Text under study -
Games, Strategies, and GTO Strategies

This is Part 1 of 6 of an adaptation of my chapter “Game Theory Optimal Strategies: What Are They Good For?” from Excelling at No-Limit Hold’em edited by Jonathan Little.

Much of the reason I wrote Expert Heads Up NLHE was to explain the ideas of game theory, poorly understood in the community at the time, to the average poker player. Heads up no limit (HUNL) is my game of choice personally, so it made sense to use it as the primary example. However, HUNL is something of a simple case, and there’s a bit more to be said about how game theory applies to other games. In this chapter, I’ll give a quick introduction to game theory as it applies to a variety of common poker formats. We’ll see when it’s useful, and more importantly, when it’s not – when it’s appropriate to use game theory-inspired strategies, and when it just can’t really guide our play. I promise to cover a practical skill or two as well.

List of tasks -
1. According to the text on game theory in poker, what is the writer's personal game of choice?
2. List the titles of the one chapter and the two books that the text on game theory in poker names.

Dataset extract -
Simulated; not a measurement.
{"formula": "Eu2Pt3Si5", "space_group": "Ibam", "property": "magnetic moments under pressure", "method": {"name": "r²SCAN, from cells of slightly less and more volume with the shape and atoms relaxed, at 0 K", "program": "dft", "known_error": "In our tests of r²SCAN on three strongly magnetic metals, the net moment's fall with pressure was within 12% of the measured one in two of them, but three times too small in YFe₂, and in 29 crystals whose d ln m/d ln V was 1 or more, another meta-GGA found no magnetic order in half, and typically differed by a factor of two in the rest."}, "notes": ["The values leave out spin–orbit coupling.", "The remaining notes are on the crystal's structure and ground state.", "r²SCAN puts Eu's filled 4f levels too high, which narrows the gap of a compound of divalent Eu or closes it, and its volume can be 5% too small. It also binds trivalent Eu too weakly, by about 0.6 eV for each Eu atom beyond its usual error, in our test against measurement.", "r²SCAN can choose the wrong magnetic order in a metal."], "values": {"log_moment_slope_with_log_volume": 0.02, "hydrostatic_bulk_modulus_GPa": 133}, "structure": {"cell": {"a": 10.029, "b": 11.63, "c": 6.029}, "sites": [["Eu", "8j", 0.2326, 0.3706, 0], ["Pt", "4a", 0, 0, 0.25], ["Pt", "8j", 0.1122, 0.6359, 0], ["Si", "4b", 0.5, 0, 0.25], ["Si", "8g", 0, 0.2298, 0.25], ["Si", "8j", 0.149, 0.1114, 0]], "relaxed_in": "r²SCAN", "starting_structure": "a measured one from the Crystallography Open Database"}, "ground_state": {"method": "r²SCAN", "program": "dft", "energy_above_hull_meV_per_atom": 0, "magnetic_order": "antiferromagnetic"}, "notes_on_the_results": {"notes": ["With 2% less and more volume (steps of 0.02 in ln V), and the shape and atoms relaxed, in the same magnetic order, the pressure changes by +2.80 and −2.54 GPa, which is a bulk modulus of 133 GPa. Each 1% of volume changes a by 0.28%, b by 0.31% and c by 0.40%.", "The integral of the spin density's size, which is 1.40 μB per atom, changes by −0.03% when squeezed and by +0.04% when stretched, so d ln m/d ln V is 0.02.", "The remaining notes are on the crystal's structure and ground state.", "Spin–orbit coupling takes the ground state's density of states at the Fermi level from 0.42 to 0.56 per eV per atom."]}, "run_times": {"this_property": ["r²SCAN relaxation in a fixed cell, 6 runs (20 atoms, 288 k-points, spin-polarised): from 64 s (1 step) to 2.8 min (4 steps) on 16 vCPUs (AMD EPYC), summing to 12 min."]}}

Exercise solutions -
1. Heads up no limit (HUNL).

2.
- "Game Theory Optimal Strategies: What Are They Good For?" (chapter)
- Excelling at No-Limit Hold'em (book)
- Expert Heads Up NLHE (book)